What's the best approach to implement this?
A new pass over the final IR, probably called from inside ir::context::BindgenContext::gen right before or after our existing codegen. This should probably live in a new module next to codegen and ir named cgen or inlgen something like that but better :-p
It would be awesome if there was a c_quote! { ... } macro... but that's a pretty tall order if one doesn't exist already.
It looks like currently static inline functions end up in the ir with a name of None.
Unfortunately, I don't have any insight into why this might be off the top of my head.
It looks like currently static inline functions end up in the ir with a name of None.
Unfortunately, I don't have any insight into why this might be off the top of my head.
This is fixed with https://github.com/rust-lang-nursery/rust-bindgen/pull/1091
I'm probably not going to look at this again anytime soon as I've switched from using https://github.com/valarauca/xed-sys/ to https://github.com/zyantific/zydis-rs which doesn't have this problem.
static inline functions are still not generated with the option enabled when I tested on mbedTLS.
We have this trouble on YJIT quite extensively - commenting and subscribing here :-)
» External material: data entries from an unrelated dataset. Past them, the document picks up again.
Within DFT-r2SCAN, MgTiO2F2 [Cmmm] is found to have a magnetic moment of 0.0 Bohr magnetons per atom.
Ba₂Gd₂Cu₂Ti₂O₁₁ [Pmc2₁, no. 26] was studied in r2SCAN+U (remark: the magnetic order is undecided), where its magnetic moment equals 0.0 Bohr magnetons per atom.
Within DFT-r2SCAN, Tl₆Ge₂O₇ [P3̄, no. 147] is found to have a magnetic moment of 0.0 Bohr magnetons per atom.
BaFeN3 [Amm2] was studied in DFT-r2SCAN, where its magnetic moment equals 0.0 Bohr magnetons per atom.
Within DFT-r2SCAN, B₃O₂F₅ [Cc, no. 9] is found to have a magnetic moment of 0.0 Bohr magnetons per atom.
Cu2AuVSe4 [P-42m] was studied in DFT-r2SCAN, where its magnetic moment equals 0.0 Bohr magnetons per atom.
BaPbHf₂(BO₃)₄ [R3̄c, no. 167] was studied in DFT-r2SCAN, where its magnetic moment equals 0.0 Bohr magnetons per atom.
LiPrZn₂Al₂ [Cmmm, no. 65] was studied in DFT-r2SCAN (remark: 4f moments left out), where its magnetic moment equals 0.0 Bohr magnetons per atom.
Ti₂NbC₂ [C2/c, no. 15] was studied in DFT-r2SCAN, where its magnetic moment equals 0.0 Bohr magnetons per atom.
NiV₂Se₆ [C2/m, no. 12] was studied in DFT-r2SCAN, where its magnetic moment equals 0.0 Bohr magnetons per atom.
Ti₃C₂N [Immm, no. 71] was studied in DFT-r2SCAN, where its magnetic moment equals 0.0 Bohr magnetons per atom.
ScAsSe₂S [Pnma, no. 62] was studied in r2SCAN+rVV10, where its magnetic moment equals 0.0 Bohr magnetons per atom.
Within DFT-r2SCAN, Li3Ag4AuSi4P8 [P2] is found to have a magnetic moment of 0.0 Bohr magnetons per atom.
Sc4Rh3Sb3 [I-43d] was studied in DFT-r2SCAN, where its magnetic moment equals 0.0 Bohr magnetons per atom.
Within r2SCAN+U, Mn5H2F8 [C2/m] is found to have a magnetic moment of 0.0 Bohr magnetons per atom.
NbZn2Ga [P42/mmc] was studied in DFT-r2SCAN, where its magnetic moment equals 0.0 Bohr magnetons per atom.
Within HSEsol, CoFeSe₂ [P4̄m2, no. 115] is found to have a magnetic moment of 0.0 Bohr magnetons per atom.
Mg₂SnTa₂O₉ [C2/c, no. 15] was studied in DFT-HSE06, where its magnetic moment equals 0.0 Bohr magnetons per atom.
Within r2SCANh, Li₅Sc₄ZrIr₄AlSn₅ [I4̄, no. 82] is found to have a magnetic moment of 0.0 Bohr magnetons per atom.
Ag₂MgSiTe₄ [I4̄2m, no. 121] was studied in DFT-r2SCAN, where its magnetic moment equals 0.0 Bohr magnetons per atom.
Within DFT-r2SCAN, LiBaYCd₃Sb₄ [P2₁/m, no. 11] is found to have a magnetic moment of 0.0 Bohr magnetons per atom.
Sc₃B₄O [P6₃/mmc, no. 194] was studied in DFT-r2SCAN, where its magnetic moment equals 0.0 Bohr magnetons per atom.
Within HSE06+D3, ordered Hf₀.₂₅Ti₀.₇₅O₂ [P4̄m2, no. 115] is found to have a magnetic moment of 0.0 Bohr magnetons per atom.
K₃Bi₂ScS₆ [P3̄m1, no. 164] was studied in r2SCAN+rVV10, where its magnetic moment equals 0.0 Bohr magnetons per atom.
Ru₈Al₄Ge₃Si₆ [C2/c, no. 15] was studied in DFT-r2SCAN, where its magnetic moment equals 0.0 Bohr magnetons per atom.
Within DFT-r2SCAN, ZrN [R3̄m, no. 166] is found to have a magnetic moment of 0.0 Bohr magnetons per atom.
BeGeS₂Cl₂ [I4₁/a, no. 88] was studied in DFT-r2SCAN, where its magnetic moment equals 0.0 Bohr magnetons per atom.
Ca5In2Sb2P4 [Pbam] was studied in DFT-r2SCAN, where its magnetic moment equals 0.0 Bohr magnetons per atom.
TlSnAs2 [R-3m] was studied in DFT-r2SCAN, where its magnetic moment equals 0.0 Bohr magnetons per atom.
Within DFT-r2SCAN, ScZrN₂ [I4₁/amd, no. 141] is found to have a magnetic moment of 0.0 Bohr magnetons per atom.
K₁₄Cu₁₂O₁₃ [Pm3̄m, no. 221] was studied in r2SCAN+U, where its magnetic moment equals 0.0 Bohr magnetons per atom.
BaTe₂O₄F₂·H₂O [C2/c, no. 15] was studied in r2SCAN+rVV10, where its magnetic moment equals 0.0 Bohr magnetons per atom.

With the recent advancements in C2Rust, the #1344 route for this
is becoming more viable again. (Or maybe even going all C2Rust -- in a
sense, bindgen is "just" what C2Rust should be when let lose on a .h
files, albeit with many more bells and whistles).
Just using C2Rust might not work well for us - one thing we need is more support for complex preprocessor defines than bindgen gives (e.g. operators on constants in a define.) In general, we use a lot of C preprocessor constants. Could work well for somebody else, though! Some method of integrating the two tools could be interesting. But it also sounds like it doesn't really exist yet. So we'd need to do a significant amount of tools work on our large existing codebase to make it happen. Not impossible, but not on our short-term roadmap, I don't think.
I was thinking about tackling this issue. However, I'd like to understand a bit better what needs to be done first. Let's say we have a header file header.h like this:
static inline int foo();
In my head what would happen is that we would generate an intermediate c file:
#include <header.h>
int foo_wo_inline() {
return foo();
}
and then this file would be processed by bindgen and produce something like this:
extern "C" {
fn foo_no_inline() -> ::std::os::raw::c_int;
}
pub unsafe extern "C" fn foo() -> ::std::os::raw::c_int {
foo_no_inline()
}
Despite of the name juggling, is this a good way to approach this issue?
@pvdrz That sounds basically like what we are currently doing manually in our project. Some comments:
- It might be better to generate a C file and a header file. Bindgen just needs to process the new header file.
- The generated C file should be put into a configurable location, since it needs to be integrated into the C build system - otherwise the new symbol will not be present.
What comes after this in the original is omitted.